Work required » According to the text on counter-UAS authority and technologies, into which two functional classes do counter-UAS technologies split?

Page extract »
+++
Counter-UAS Authority Extension Act
The Counter-UAS Authority Extension Act refers to ongoing legislative efforts to expand 10 USC 130i interdiction authority beyond the current federal agencies (DoD, DHS, DOJ, DOE) to state and local law enforcement and certain critical infrastructure operators. The statutory framework has been extended multiple times and remains under active debate.
The core gap it addresses: airports, power plants, refineries, stadiums, and state/local law enforcement have no legal authority to jam, spoof, or kinetically engage a hostile drone, regardless of how clearly threatening the incursion is. Authority sits with a small number of federal agencies that cannot scale to every incident. The gap between threat evolution and authority evolution is the single most significant policy failure in CONUS C-UAS posture.
Empyrean takes no position on which entities should hold interdiction authority. We build so that when authority is granted, the operator's technical stack is already in place to exercise it lawfully with a full audit trail - see the Policy & Decision Layer.
Counter-UAS Technologies
Counter-UAS technologies split into two functional classes: sense technologies that detect and classify drones, and act technologies that defeat them. Each class has fundamentally different physics, cost curves, and legal constraints.
Sense includes radar (FMCW for small RCS, AESA/MESA for electronic beam steering), cooperative RF (Remote ID, ADS-B), non-cooperative SIGINT (SDR sweeps with TDOA or beamforming DF), electro-optical/infrared (visible, SWIR, MWIR, LWIR bands), acoustic (phased microphone arrays with ML classification), LiDAR (emerging for terminal-zone classification), and UAS-as-a-sensor (tethered and free-flying airborne payloads).
Act includes passive measures (camouflage, dispersion, EMCON), electronic attack (RF jamming, GNSS denial, protocol exploitation), cyber effects (firmware exploits, GCS compromise), directed energy (high-energy lasers, high-power microwave), kinetic interceptors (drone-on-drone, guided munitions, airburst), and operator interdiction through law enforcement.
No single technology defeats every drone. Layered architectures with graduated response and sensor fusion across all modalities are the only approach that holds up in contact.
+++
Dataset »
Relaxed surfaces of YMg2Rh3 (P-3m1)

Miller indices refer to the conventional cell with roughly a = 4.6 Å, c = 5.5 Å. A slab's termination, or an adsorbate's site, needn't be the most stable one. Unless it was free, the lattice is the bulk crystal's, which may come from another functional.

A (11-20) slab (8 Mg, 12 Rh and 4 Y atoms), relaxed in r2SCAN:
24
Lattice="5.5522 0 0 0 7.8554 0 0 0 22.103" pbc="T T F"
Y 0 0 7.463
Mg 3.639 2.654 7.65
Mg 1.913 5.201 7.65
Rh 0.917 2.583 7.799
Rh 4.635 5.272 7.799
Rh 2.776 0 7.851
Rh 4.575 1.284 9.829
Rh 0.977 6.572 9.829
Rh 2.776 3.928 9.936
Mg 1.888 1.328 9.951
Y 0 3.928 9.975
Mg 3.665 6.528 9.951
Y 0 0 12.128
Rh 2.776 0 12.167
Mg 3.665 2.6 12.152
Mg 1.888 5.256 12.152
Rh 0.977 2.644 12.274
Rh 4.575 5.211 12.274
Rh 4.635 1.344 14.304
Rh 2.776 3.928 14.252
Rh 0.917 6.511 14.304
Mg 1.913 1.273 14.453
Mg 3.639 6.582 14.453
Y 0 3.928 14.64

A (11-20) slab with CO added as an adsorbate (1 C, 8 Mg, 1 O, 12 Rh and 4 Y atoms), relaxed in r2SCAN with the first 12 atoms held:
26
Lattice="5.5522 0 0 0 7.8554 0 0 0 22.103" pbc="T T F"
Y 0 0 6.213
Mg 3.639 2.654 6.4
Mg 1.913 5.201 6.4
Rh 0.917 2.583 6.549
Rh 4.635 5.272 6.549
Rh 2.776 0 6.601
Rh 4.575 1.284 8.579
Rh 0.977 6.572 8.579
Mg 1.888 1.328 8.701
Y 0 3.928 8.725
Rh 2.776 3.928 8.686
Mg 3.665 6.528 8.701
Rh 2.776 0 10.926
Y 5.552 0 10.857
Mg 3.667 2.602 10.9
Mg 1.886 5.253 10.901
Rh 0.963 2.652 11.045
Rh 4.59 5.203 11.045
Rh 2.778 3.926 13.002
Rh 4.743 1.178 13.2
Mg 2.016 1.318 13.199
Mg 3.536 6.536 13.199
Rh 0.807 6.681 13.2
Y 0.001 3.928 13.409
C 5.551 0 14.595
O 5.545 0.002 15.777

A (11-20) slab with CO added as an adsorbate (1 C, 8 Mg, 1 O, 12 Rh and 4 Y atoms), relaxed in r2SCAN with the first 12 atoms held:
26
Lattice="5.5522 0 0 0 7.8554 0 0 0 22.103" pbc="T T F"
Y 0 0 6.213
Mg 3.639 2.654 6.4
Mg 1.913 5.201 6.4
Rh 0.917 2.583 6.549
Rh 4.635 5.272 6.549
Rh 2.776 0 6.601
Rh 4.575 1.284 8.579
Rh 0.977 6.572 8.579
Mg 1.888 1.328 8.701
Y 0 3.928 8.725
Rh 2.776 3.928 8.686
Mg 3.665 6.528 8.701
Rh 2.774 0 10.915
Mg 3.674 2.593 10.911
Mg 1.876 5.261 10.912
Y 5.55 7.854 10.859
Rh 0.996 2.68 11.048
Rh 4.553 5.173 11.05
Rh 4.664 1.292 13.044
Rh 0.882 6.564 13.044
Mg 1.931 1.287 13.188
Rh 2.778 3.925 13.209
Mg 3.616 6.567 13.188
Y 0.001 3.927 13.422
C 2.772 3.925 15.045
O 2.768 3.924 16.208

A (11-20) slab with CO added as an adsorbate (1 C, 8 Mg, 1 O, 12 Rh and 4 Y atoms), relaxed in r2SCAN with the first 12 atoms held:
26
Lattice="5.5522 0 0 0 7.8554 0 0 0 22.103" pbc="T T F"
Y 0 0 6.213
Mg 3.639 2.654 6.4
Mg 1.913 5.201 6.4
Rh 0.917 2.583 6.549
Rh 4.635 5.272 6.549
Rh 2.776 0 6.601
Rh 4.575 1.284 8.579
Rh 0.977 6.572 8.579
Mg 1.888 1.328 8.701
Y 0 3.928 8.725
Rh 2.776 3.928 8.686
Mg 3.665 6.528 8.701
Y 0.014 0 10.843
Rh 2.781 0.004 10.927
Mg 3.646 2.59 10.899
Mg 1.868 5.272 10.894
Rh 4.576 5.181 11.046
Rh 0.962 2.656 11.058
Rh 4.66 1.243 13.037
Rh 2.586 4.065 13.095
Mg 1.932 1.3 13.217
Rh 0.995 6.453 13.203
Mg 3.703 6.606 13.175
Y 5.309 3.805 13.446
C 1.906 5.185 14.535
O 1.771 5.301 15.713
+++
Task solution » Sense technologies, which detect and classify drones, and act technologies, which defeat them.